2. A fool and her money: I caved and ordered an Ipod Nano, in apple green. If fate isn't cruel it should arrive within the week. Oh, my precioussss...

3. I dreamed that I bought a paid eljay account. A nagging feeling tells me this might come true. Go away, nagging feeling. Go away.

4. My Iron Man DVD arrived today. I'm brimful with glee and anticipation. Oh, RDJ.

5. Tropic Thunder next week. Can't. Wait.

6. I feel a burning desire to write fic. Only, I'm not writing at the moment, so, hmm...

7. I still don't have a Jim Gordon icon, but several are in the making. Yay, progress.
ethia: (Default)
a) I sorta want a new header, because there's a grievous lack of Gordon in this one. Hankering for more Gary Oldman vs serious lack of time: hmmm...

b) No news on the writing front, which is ten kinds of stupid and irritating. Again with the lack of time. Also: where's my motivation gone?
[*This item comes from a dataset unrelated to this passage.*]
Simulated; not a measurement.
{"material": "amorphous SiO₂/largely crystalline HfO₂ with an oxide layer of 50% Be and 50% Mg, at 10.9×10¹⁴ cations/cm²", "family": "thinner and thicker dipole layers between amorphous silica and largely crystalline hafnia", "design": {"dopant": "Be", "codopant": "Mg", "share": 50, "cations": 12}, "added_cations_1e14_per_cm2": {"Be": 5.44, "Mg": 5.44}, "method": "Learned potentials made this structure. NEP89 quenched the two films, and PET-MAD relaxed them, and then, with every mass set to 25 u, melted the middle of the stack at 5000 K, held it at 3200 K for 4.5 ps, cooled it to 1400 K in 9 ps and then to 100 K, and relaxed it. r²SCAN at 500 eV (PAW, Γ point, dipole correction) then relaxed it for up to 12 steps, towards 0.12 eV/Å. Atoms tagged 0 stayed where the potentials put them, and those tagged 2 moved as one body. The undoped stacks' and crystalline oxides' values were calculated beforehand in the DFT code, with the same PAW files. A threshold shift is the vacuum step of a blank, which is the same stack with a layer of HfO₂, less this stack's. The blank's layer has as many cations as this one. What HSE06 adds to the blank is taken from a blank with eight. No cell was tested for whether bonds still join the silica to the hafnia.", "check_against_measurements": "At this dose the method failed its check. With La, Al and Y, mean shifts from the blank were 0.37 V off, where predicting no shift gives 0.29, though the three came out in the measured order. From the stack with no layer, which wasn't the check's zero, they were 0.20 V off. The measured values were interpolated or scaled from other doses, and the other elements and quantities are unchecked at this one. No measured shift was compared for Be. Measured with Mg alone, in other stacks: −0.2 V (Ritzenthaler et al., ICICDT 2015) and −0.5 V (Sato et al., VLSI Symposium 2008), both at unknown doses.", "limits": "There is no silicon channel, gate metal or fixed charge, and the layer was put at the interface by hand. The potentials have no explicit long-range electrostatics. PET-MAD's energies favour large dipoles more than r²SCAN's do, so it probably exaggerates differences between layers. The slab's free faces can set its gap. The melt's height is fixed by an assumed volume for each oxide, which the added thickness mostly repeats.", "note": "This is one small glass. Its step scatters from glass to glass by 0.6 to 1.2 V, depending on the layer, so only the mean of many is a prediction. A state's shares are as the DFT code divides it among the atoms, and another division would give other shares.", "zero_of_the_shifts": "The blank only adds HfO₂ to HfO₂, which should shift nothing, yet its vacuum step lies 0.41 ± 0.05 V from that of the stack with no layer, for an unknown cause. So the zero of these shifts is unsure by about that much, and those from the blank were mostly more negative than the measured ones. This layer's mean shift is negative from the blank and positive from the stack with no layer, so the calculation doesn't show which way it moves a threshold.", "threshold_shift_of_all_cells_V": {"mean": -0.399, "standard_error": 0.084, "cells": 128, "mean_from_the_stack_with_no_layer": 0.011}, "r2SCAN": {"vacuum_step_hafnia_less_silica_eV": -2.507, "slab_gap_eV": 3.703, "highest_filled_state_shares": {"O": 0.94, "Si": 0.01, "Hf": 0.02, "Be": 0.01, "Mg": 0.02}, "lowest_empty_state_shares": {"O": 0.4, "Si": 0.0, "Hf": 0.6, "Be": 0.0, "Mg": 0.0}, "threshold_shift_V": 0.668, "largest_force_left_eV_per_angstrom": 0.07, "dopants": {"Be": {"effective_coordination_number": 3.36, "oxygen_bond_angstrom": 1.594, "share_of_its_oxygens_on_Si": 0.42, "share_of_its_oxygens_on_Hf": 0.58}, "Mg": {"effective_coordination_number": 4.27, "oxygen_bond_angstrom": 2.032, "share_of_its_oxygens_on_Si": 0.5, "share_of_its_oxygens_on_Hf": 0.56}}, "Si_O_Si_bridges": 42, "oxygens_on_one_Si": 13, "O_O_bonds": 0}, "structure_from_the_learned_potentials": {"cell_angstrom": [10.5, 10.5, 29.0], "elements": "O O O O O Si Si O O O O O O O Si O O Si O O O Si Si Si Si O O Si O O O Si O Si O O O O O O O Si O O O Si O Si O O Si Si O O Si O Si O O Si Si O O O Si O Si O O Si O Si O O O O Hf Hf O Hf Hf O O O O O O O O Hf O O Hf Hf O Hf O Hf Hf O O O Hf O Hf Hf O Hf O Hf O O O O Hf O Hf Hf O Hf O Hf O Hf O O O O O O O O O O O O O O O Hf Hf Hf O O O Be O Be Mg O Be O O O Mg O O Mg O O Mg Be O O Mg Be Be Mg", "tags": "000100001100000111100001011101001111100100100110101111101101001110011110211212212211111222212122211111211222112122121222111211122212112221212112111111111111111111111111", "positions_angstrom": [[8.595, 2.858, 5.468], [7.49, 2.323, 7.778], [4.572, 2.184, 8.062], [5.857, 7.618, 12.718], [8.938, 7.068, 8.719], [7.246, 3.088, 6.369], [4.482, 1.883, 6.473], [7.182, 4.684, 6.651], [7.598, 3.714, 12.001], [4.506, 0.247, 9.852], [0.291, 10.341, 8.132], [3.583, 8.041, 6.016], [9.866, 8.601, 6.426], [5.073, 6.066, 6.58], [10.054, 2.414, 6.07], [10.104, 4.878, 11.753], [1.998, 5.87, 12.25], [4.488, 1.854, 9.636], [3.085, 2.18, 10.359], [5.875, 2.416, 5.789], [7.478, 7.368, 6.618], [3.532, 6.531, 6.62], [8.811, 2.454, 8.7], [5.866, 8.578, 11.419], [6.568, 6.095, 7.154], [8.82, 3.744, 9.671], [2.099, 9.403, 10.685], [2.428, 2.013, 11.836], [2.935, 6.519, 8.14], [3.293, 4.953, 10.345], [10.207, 0.818, 5.732], [3.209, 9.513, 6.603], [2.653, 3.457, 12.52], [0.667, 9.106, 11.445], [10.119, 1.734, 13.962], [3.179, 0.996, 12.905], [8.952, 1.138, 9.6], [2.65, 5.409, 5.806], [6.499, 6.269, 8.775], [5.693, 2.711, 10.317], [4.184, 0.282, 6.228], [2.167, 3.931, 6.347], [0.958, 5.843, 9.729], [8.343, 9.506, 8.245], [10.048, 2.59, 7.68], [7.639, 6.921, 9.716], [5.097, 4.655, 12.119], [9.527, 10.202, 9.142], [7.998, 5.953, 10.918], [0.786, 3.398, 5.644], [3.367, 4.843, 12.08], [3.814, 1.015, 14.427], [9.946, 9.464, 10.465], [4.469, 8.386, 10.564], [0.675, 6.026, 11.307], [2.064, 4.099, 7.982], [3.502, 9.456, 9.805], [2.777, 0.207, 15.416], [1.741, 9.798, 6.008], [8.668, 4.502, 11.083], [8.673, 8.107, 7.45], [3.147, 9.31, 8.206], [0.305, 7.539, 11.709], [6.24, 10.001, 12.104], [10.223, 2.949, 15.037], [3.262, 2.797, 5.942], [2.335, 5.307, 9.052], [7.077, 8.261, 10.38], [5.757, 2.152, 12.856], [6.021, 3.296, 11.809], [8.802, 2.722, 15.838], [0.245, 10.005, 6.542], [3.886, 2.699, 23.466], [7.657, 0.537, 17.62], [2.304, 9.9, 19.772], [1.445, 2.698, 23.526], [8.593, 0.975, 19.392], [2.594, 4.447, 23.1], [9.094, 7.947, 21.512], [0.847, 9.806, 18.174], [0.006, 6.197, 22.002], [9.135, 9.702, 23.462], [5.059, 7.978, 18.116], [2.714, 6.339, 19.055], [3.598, 5.39, 13.902], [7.026, 4.762, 17.799], [7.518, 8.134, 17.644], [9.134, 2.702, 23.464], [6.693, 2.7, 23.519], [2.593, 0.947, 23.099], [6.374, 0.95, 21.701], [0.13, 4.587, 17.824], [7.84, 4.449, 23.093], [3.848, 4.404, 19.301], [1.444, 9.696, 23.525], [0.007, 2.699, 21.996], [9.097, 0.956, 21.508], [3.54, 1.095, 19.377], [3.46, 8.258, 19.319], [4.9, 9.828, 19.91], [0.192, 10.351, 16.241], [7.526, 9.671, 19.79], [2.593, 7.946, 23.102], [8.295, 9.248, 15.074], [3.892, 4.339, 15.697], [5.256, 6.2, 21.992], [6.37, 4.45, 21.702], [7.841, 7.948, 23.094], [5.196, 0.146, 14.329], [6.187, 9.714, 18.252], [3.846, 0.95, 21.514], [2.583, 8.855, 17.514], [6.694, 6.2, 23.517], [3.887, 9.702, 23.471], [8.812, 8.082, 19.284], [3.845, 7.953, 21.515], [10.395, 6.186, 16.53], [7.843, 0.95, 23.091], [1.122, 0.948, 21.71], [0.009, 9.697, 21.995], [2.147, 5.722, 16.218], [1.158, 2.945, 17.993], [2.283, 2.813, 19.739], [5.256, 2.699, 21.993], [3.133, 3.526, 17.553], [5.48, 5.691, 19.855], [6.252, 7.596, 15.426], [1.12, 4.45, 21.714], [1.446, 6.197, 23.532], [3.889, 6.2, 23.468], [10.099, 9.65, 19.812], [6.694, 9.7, 23.52], [8.635, 6.178, 19.667], [0.427, 7.292, 14.97], [9.091, 4.455, 21.509], [3.842, 4.453, 21.512], [9.135, 6.199, 23.473], [10.352, 1.442, 18.62], [1.122, 7.944, 21.713], [6.143, 6.49, 17.089], [5.255, 9.7, 21.996], [7.393, 4.656, 19.711], [0.011, 4.537, 14.832], [6.372, 7.95, 21.703], [10.35, 7.866, 17.904], [1.433, 0.875, 16.04], [0.917, 1.586, 11.655], [5.717, 0.669, 12.902], [5.532, 6.064, 13.772], [4.94, 2.724, 19.818], [0.225, 0.948, 12.82], [1.002, 2.407, 15.975], [8.406, 6.32, 16.11], [2.151, 0.895, 17.685], [1.6, 5.895, 14.249], [4.356, 5.576, 17.379], [5.863, 4.922, 15.407], [8.747, 0.635, 15.962], [4.566, 0.343, 17.66], [7.929, 2.762, 19.727], [6.417, 9.043, 14.086], [7.848, 7.932, 15.875], [3.974, 2.502, 15.039], [0.392, 9.853, 12.88], [7.698, 4.299, 16.011], [3.253, 10.301, 16.919], [2.884, 6.166, 17.47], [10.296, 9.064, 14.65]]}, "structure_after_r2SCAN": {"cell_angstrom": [10.5, 10.5, 29.0], "elements": "O O O O O Si Si O O O O O O O Si O O Si O O O Si Si Si Si O O Si O O O Si O Si O O O O O O O Si O O O Si O Si O O Si Si O O Si O Si O O Si Si O O O Si O Si O O Si O Si O O O O Hf Hf O Hf Hf O O O O O O O O Hf O O Hf Hf O Hf O Hf Hf O O O Hf O Hf Hf O Hf O Hf O O O O Hf O Hf Hf O Hf O Hf O Hf O O O O O O O O O O O O O O O Hf Hf Hf O O O Be O Be Mg O Be O O O Mg O O Mg O O Mg Be O O Mg Be Be Mg", "tags": "000100001100000111100001011101001111100100100110101111101101001110011110211212212211111222212122211111211222112122121222111211122212112221212112111111111111111111111111", "positions_angstrom": [[8.595, 2.858, 5.468], [7.49, 2.323, 7.778], [4.572, 2.184, 8.062], [5.786, 7.413, 12.588], [8.938, 7.068, 8.719], [7.246, 3.088, 6.369], [4.482, 1.883, 6.473], [7.182, 4.684, 6.651], [7.569, 3.651, 12.013], [4.504, 0.171, 9.865], [0.291, 10.341, 8.132], [3.583, 8.041, 6.016], [9.866, 8.601, 6.426], [5.073, 6.066, 6.58], [10.054, 2.414, 6.07], [10.066, 4.794, 11.742], [1.942, 5.743, 12.189], [4.484, 1.771, 9.612], [3.061, 2.108, 10.292], [5.875, 2.416, 5.789], [7.478, 7.368, 6.618], [3.532, 6.531, 6.62], [8.811, 2.454, 8.7], [5.84, 8.449, 11.351], [6.568, 6.095, 7.154], [8.777, 3.744, 9.661], [2.098, 9.27, 10.658], [2.383, 1.869, 11.745], [2.935, 6.519, 8.14], [3.288, 4.9, 10.327], [10.207, 0.818, 5.732], [3.209, 9.513, 6.603], [2.558, 3.311, 12.457], [0.659, 8.988, 11.386], [9.901, 1.5, 13.757], [3.169, 0.816, 12.759], [8.961, 1.139, 9.609], [2.65, 5.409, 5.806], [6.499, 6.269, 8.775], [5.706, 2.557, 10.338], [4.184, 0.282, 6.228], [2.167, 3.931, 6.347], [0.927, 5.792, 9.692], [8.343, 9.506, 8.245], [10.048, 2.59, 7.68], [7.654, 6.889, 9.709], [5.038, 4.445, 12.103], [9.527, 10.202, 9.142], [7.982, 5.916, 10.921], [0.786, 3.398, 5.644], [3.311, 4.696, 12.034], [3.689, 0.721, 14.314], [9.938, 9.42, 10.443], [4.465, 8.279, 10.477], [0.625, 5.933, 11.261], [2.064, 4.099, 7.982], [3.5, 9.383, 9.786], [2.619, -0.132, 15.224], [1.741, 9.798, 6.008], [8.618, 4.454, 11.087], [8.673, 8.107, 7.45], [3.147, 9.31, 8.206], [0.243, 7.438, 11.657], [6.196, 9.837, 12.109], [10.047, 2.628, 14.895], [3.262, 2.797, 5.942], [2.335, 5.307, 9.052], [7.1, 8.234, 10.36], [5.838, 1.989, 12.895], [6.022, 3.134, 11.825], [8.66, 2.362, 15.739], [0.245, 10.005, 6.542], [3.662, 2.282, 23.268], [7.479, 0.135, 17.428], [2.097, 9.499, 19.579], [1.22, 2.281, 23.329], [8.405, 0.569, 19.195], [2.369, 4.03, 22.903], [8.87, 7.53, 21.314], [0.654, 9.421, 17.984], [-0.219, 5.78, 21.804], [8.91, 9.285, 23.265], [4.885, 7.59, 17.913], [2.54, 5.957, 18.882], [3.512, 5.203, 13.813], [6.856, 4.363, 17.633], [7.351, 7.752, 17.464], [8.91, 2.284, 23.267], [6.468, 2.282, 23.322], [2.368, 0.53, 22.902], [6.149, 0.533, 21.504], [-0.031, 4.222, 17.683], [7.615, 4.032, 22.896], [3.664, 4.002, 19.112], [1.22, 9.278, 23.328], [-0.217, 2.282, 21.799], [8.872, 0.538, 21.311], [3.341, 0.697, 19.182], [3.279, 7.877, 19.104], [4.702, 9.417, 19.717], [0.029, 10.009, 16.058], [7.325, 9.269, 19.605], [2.369, 7.529, 22.905], [8.161, 8.888, 14.933], [3.746, 4.038, 15.526], [5.031, 5.782, 21.794], [6.145, 4.033, 21.505], [7.616, 7.531, 22.897], [5.102, -0.088, 14.28], [6.007, 9.318, 18.061], [3.622, 0.533, 21.317], [2.402, 8.481, 17.31], [6.469, 5.783, 23.32], [3.662, 9.285, 23.274], [8.625, 7.684, 19.097], [3.62, 7.536, 21.318], [10.235, 5.806, 16.354], [7.618, 0.533, 22.894], [0.897, 0.531, 21.513], [-0.216, 9.28, 21.798], [1.979, 5.37, 16.059], [0.971, 2.566, 17.81], [2.093, 2.396, 19.547], [5.031, 2.282, 21.796], [2.927, 3.187, 17.377], [5.294, 5.284, 19.673], [6.108, 7.255, 15.255], [0.895, 4.033, 21.517], [1.222, 5.78, 23.335], [3.665, 5.782, 23.271], [9.896, 9.265, 19.626], [6.47, 9.283, 23.322], [8.442, 5.78, 19.485], [0.258, 6.975, 14.843], [8.867, 4.038, 21.312], [3.618, 4.036, 21.315], [8.91, 5.781, 23.276], [10.173, 1.049, 18.447], [0.897, 7.526, 21.516], [5.998, 6.106, 16.913], [5.031, 9.283, 21.799], [7.212, 4.241, 19.536], [-0.178, 4.222, 14.736], [6.147, 7.533, 21.506], [10.167, 7.49, 17.739], [1.271, 0.522, 15.864], [0.884, 1.413, 11.563], [5.712, 0.51, 12.913], [5.469, 5.868, 13.677], [4.74, 2.311, 19.626], [0.147, 0.754, 12.688], [0.839, 2.051, 15.79], [8.24, 5.95, 15.946], [1.977, 0.515, 17.49], [1.483, 5.645, 14.127], [4.2, 5.201, 17.221], [5.728, 4.603, 15.258], [8.586, 0.284, 15.787], [4.382, -0.058, 17.475], [7.728, 2.343, 19.553], [6.304, 8.785, 13.985], [7.703, 7.556, 15.703], [3.82, 2.194, 14.946], [0.388, 9.691, 12.839], [7.538, 3.926, 15.83], [3.064, 9.929, 16.733], [2.718, 5.762, 17.317], [10.161, 8.742, 14.464]]}, "run_times": ["melt and quench of 2 cells with the learned potential PET-MAD, 64 runs (168 atoms): 2,767 to 6,503 s each on 4 vCPUs (AMD EPYC, Intel Xeon).", "r²SCAN relaxation, 128 runs (168 atoms): 121 to 727 s each on 16 vCPUs (AMD EPYC, Intel Xeon).", "HSE06 single point, 4 runs (168 atoms): 395 to 955 s each on 16 vCPUs (AMD EPYC, Intel Xeon)."]}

c) At least I'm working on my next icon batch, and there will be at least two Gordon icons, oh yes.

d) I'm in the mood to rewatch my favorite scenes from Batman Begins over and over, so that's what I'll do. Yay, precious time off the clock.

e) Have I mentioned that there isn't anywhere near enough new Batman/Gordon fic? (Although in my head, the whole thing is beginning to tilt towards Gordon/Bruce, which amuses me to no end. And warms my heart, oh yes it does.)
ethia: (tdk > so blue for you /me/)
Clearly, I should drink more coffee and eat more sugar. I feel wide awake and utterly exhausted at the same time. Which is nowhere near as unpleasant as it may sound.
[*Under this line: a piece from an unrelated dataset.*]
H100.", "rev-vdW-DF2 single point of a molecule in the DFT code, with a search for lower electronic states, 2 runs (2 to 16 atoms): 9 to 38 s each on 8 vCPUs (AMD EPYC).", "optB88-vdW single point of a molecule in the DFT code, with a search for lower electronic states, 2 runs (2 to 16 atoms): 10 to 32 s each on 8 vCPUs (AMD EPYC).", "RPBE single point of a molecule in the DFT code, with a search for lower electronic states, 2 runs (2 to 16 atoms): 5 to 19 s each on 8 vCPUs (AMD EPYC).", "rev-vdW-DF2 single point, with a search for lower electronic states (168 atoms): 884 s on 16 vCPUs (AMD EPYC).", "optB88-vdW single point, with a search for lower electronic states (168 atoms): 816 s on 16 vCPUs (AMD EPYC).", "RPBE single point, with a search for lower electronic states (168 atoms): 748 s on 16 vCPUs (AMD EPYC).", "rev-vdW-DF2 single points on 6 structures in the DFT code, with a search for lower electronic states (170 atoms): 5,519 s on 16 vCPUs (AMD EPYC).", "optB88-vdW single points on 6 structures in the DFT code, with a search for lower electronic states (170 atoms): 4,221 s on 16 vCPUs (AMD EPYC).", "RPBE single points on 6 structures in the DFT code, with a search for lower electronic states (170 atoms): 4,212 s on 16 vCPUs (AMD EPYC).", "r²SCAN+rVV10 force constants by finite differences in the DFT code, 8 runs (154 to 170 atoms): 476 to 3,619 s each on 16 vCPUs (AMD EPYC, Intel Xeon).", "r²SCAN+rVV10 force constants by finite differences in the DFT code, 2 runs (2 to 16 atoms): 29 to 904 s each on 8 vCPUs (AMD EPYC)."]}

0.7498, 0.999, 0.3369], ["Si", 0.5039, 0.7527, 0.334], ["Si", 0.7478, 0.4976, 0.3337], ["Si", 0.125, 0.125, 0.2922], ["Si", 0.375, 0.375, 0.2922], ["Si", 0.125, 0.625, 0.2922], ["Si", 0.375, 0.875, 0.2922], ["Si", 0.625, 0.125, 0.2922], ["Si", 0.875, 0.375, 0.2922], ["Si", 0.625, 0.625, 0.2922], ["Si", 0.875, 0.875, 0.2922], ["Si", 0.0, 0.0, 0.2504], ["Si", 0.25, 0.25, 0.2504], ["Si", 0.0, 0.5, 0.2504], ["Si", 0.25, 0.75, 0.2504], ["Si", 0.5, 0.0, 0.2504], ["Si", 0.75, 0.25, 0.2504], ["Si", 0.5, 0.5, 0.2504], ["Si", 0.75, 0.75, 0.2504], ["Si", 0.125, 0.375, 0.2087], ["Si", 0.375, 0.125, 0.2087], ["Si", 0.125, 0.875, 0.2087], ["Si", 0.375, 0.625, 0.2087], ["Si", 0.625, 0.375, 0.2087], ["Si", 0.875, 0.125, 0.2087], ["Si", 0.625, 0.875, 0.2087], ["Si", 0.875, 0.625, 0.2087], ["Si", 0.0, 0.25, 0.1669], ["Si", 0.25, 0.0, 0.1669], ["Si", 0.0, 0.75, 0.1669], ["Si", 0.25, 0.5, 0.1669], ["Si", 0.5, 0.25, 0.1669], ["Si", 0.75, 0.0, 0.1669], ["Si", 0.5, 0.75, 0.1669], ["Si", 0.75, 0.5, 0.1669], ["Si", 0.125, 0.125, 0.1252], ["Si", 0.375, 0.375, 0.1252], ["Si", 0.125, 0.625, 0.1252], ["Si", 0.375, 0.875, 0.1252], ["Si", 0.625, 0.125, 0.1252], ["Si", 0.875, 0.375, 0.1252], ["Si", 0.625, 0.625, 0.1252], ["Si", 0.875, 0.875, 0.1252], ["Si", 0.9965, 0.0025, 0.0826], ["Si", 0.2518, 0.2511, 0.0807], ["Si", 0.9994, 0.5005, 0.0839], ["Si", 0.2481, 0.7507, 0.0837], ["Si", 0.4987, 0.0028, 0.0836], ["Si", 0.7449, 0.2546, 0.0809], ["Si", 0.5039, 0.4996, 0.0823], ["Si", 0.7478, 0.7519, 0.0816], ["Si", 0.1215, 0.3775, 0.0401], ["Si", 0.383, 0.1268, 0.0384], ["Si", 0.1168, 0.8718, 0.0421], ["Si", 0.3739, 0.6262, 0.0416], ["Si", 0.6111, 0.3685, 0.0373], ["Si", 0.8776, 0.1291, 0.0381], ["Si", 0.6162, 0.8787, 0.0398], ["Si", 0.8745, 0.6225, 0.0413], ["Si", 0.9797, 0.2814, 0.9944], ["Si", 0.2599, 0.9832, 0.0044], ["Si", 0.0182, 0.7237, 0.9994], ["Si", 0.2275, 0.5228, 0.0002], ["Si", 0.496, 0.1653, 0.9764], ["Si", 0.7273, 0.021, 0.9995], ["Si", 0.4657, 0.7766, 0.9984], ["Si", 0.7656, 0.4788, 0.0019], ["Zn", 0.4474, 0.6415, 0.8588], ["O", 0.6246, 0.6256, 0.5367], ["O", 0.6115, 0.1696, 0.7581], ["O", 0.6844, 0.8103,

Photoshop tempts me with its possibilities, especially now that I want crave new icons. I need a good one of Gordon, oh yes I do. Thing is, if I get started with the icon making I won't be writing at all and I feel like I might actually produce something tonight. Ah, cruel indecision!

I also feel tempted to get me a paid account just so I can have more icon slots. Thank god I'm such a miser.
ethia: (tdk > no more than a naked face /me/)
I. I ♥ the Hype Machine and its spy feature. New music FTW.

II. Still not writing. Which could be attributed to the fact that I haven't settled on an OTP yet (which is not quite true because Batman/Gordon is drawing me further in by the minute and I'm not exactly resisting and oh, the possibilities...). Or... maybe I'm just lazy that way.

III. I finished a few icons today (not even looking at Word sideways) and there might well be an icon post in the near future. Like, possibly by the end of the week. If I don't get sidetracked by writing fic. Yeah, right.

IV. Italics are love. No, really.

V. Note to self >> check out Ef: A Tale of Memories by Makoto Shinkai.
ethia: (Default)
I'm... making Batman icons instead of writing fic. How totally unsurprising. Not that I'm ungrateful for this creative outburst - it's just that I wish the outlet were, for once, a different one.

I ordered Batman Begins on Amazon just for the fun of it; can it be here right now, pls? I do so want to hear the growly batvoice...
ethia: (im > feels this sadness deeply /me/)
I want a dark layout. Like, really want. With a gorgeous header of Tony or Pepper or quite possibly the both of them.

Also, I want to write me some Tony/Pepper smut of the slow and gentle variety. I'm falling for the pairing more and more; this is phase one, in which I like to tackle things slowly and oh so gently. Eventually, the darker stuff will emerge as it is wont to do (I'm thinking Tony not quite wanting Pepper enough and Pepper falling for another girl and Tony taking the girl from her because of jealousy/sharing issues and woe is everyone). But that's for later. Right now, things are light and playful and waiting to be explored. As per usual, I'm assembling a soundtrack in the back of my mind, just because.

It's funny how sometimes you only notice things from a distance, like how my monitor at home has its brightness cranked up way too high while the sharpness setting seems lower than average. Huh.

Four hours since I left home and already I'm missing PS something fierce. I don't know if this should make me laugh or cry.

It feels very good to have more than one icon to choose from; now for an icon of Tony and Pepper kissing and one of Mr. Darcy being his pretty self and I'll be satisfied. At least for a while. Yay, short attention span!